We consider the proposed algorithm as cognition oriented inasmuch as it incorporates several principles of human cognition. First, human hearing is also a two-stage process. The inner ear performs a spectral analysis of a speech section, i.e. different frequencies excite different locations along the basilar membrane and as a result different neurons with characteristic frequencies [MOO 08]. This spectral analysis delivers the fundamental frequency and the harmonics. The brain, however, then checks the information delivered by the neurons, interpolating and correcting it where necessary. Our proposed F0 estimation algorithm performs in a similar way, in that the F0 propagation step proceeds from regions with reliable F0 estimates to those where F0 is not clearly known yet. We observed that F0 is very reliably estimated on high-energy stable intervals, which typically represent vowels. Thus, we always compute F0 for unstable intervals by propagation from high-energy stable intervals to lower energy regions. Second, we have adopted the hypothesis-testing principle of human thinking for generating variants of possible F0 sequences and testing them for the detection of F0 in unstable intervals [KAH 11]. Next, human cognition uses context to decide a situation. For instance, in speech perception humans bear the left and right context of a word in mind if its meaning is ambiguous. In an analogous way, our algorithm looks two or three peaks ahead to find the next valid maximum or minimum peak for a given F0 hypothesis. Special cases in unstable intervals can very rarely be disambiguated by just looking a single peak ahead. Finally, performing the tasks of the F0 estimation algorithm in parallel on different speech segments is also adopted from human cognition. The human brain is able to process a huge number of tasks in parallel.

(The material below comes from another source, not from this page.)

According to ML-r²SCAN, BaSrSb4 (Immm) has a single-crystal elastic constant C33 of 58 GPa. At the ML-r²SCAN level, Sr4MgCu2 (I4mm) shows a single-crystal elastic constant C33 of 31 GPa. At the ML-r²SCAN level, AuPtSn4 (P4/mmm) shows a single-crystal elastic constant C33 of 115 GPa. According to ML-r2SCAN+U, N7OSn6 (#6) has a single-crystal elastic constant C33 of 205 GPa. According to ML-r2SCAN+rVV10, Cl5Pb2Tl (#62) has a single-crystal elastic constant C33 of 44 GPa. According to ML-r²SCAN, Cu3InSb4Sr2 (#129) has a single-crystal elastic constant C33 of 103 GPa. At the ML-r²SCAN level, Ag5Al12Au6Ga7La3 (#65) shows a single-crystal elastic constant C33 of 145 GPa. According to ML-r²SCAN, Fe2O35Rb10Sn3V10 (#14) has a single-crystal elastic constant C33 of 72 GPa.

The resulting algorithm is very efficient, thoroughly extensible, easy to understand and has been evaluated on a clean speech database. Recognition rates are better than those of a reference method that uses cross-correlation functions and dynamic programming. In addition, our algorithm structures the speech signal in spoken and pause segments, voiced and unvoiced regions, and stable and unstable intervals. This structure may be useful for further speech processing, such as automatic text-to-speech alignment, automatic speech or speaker recognition.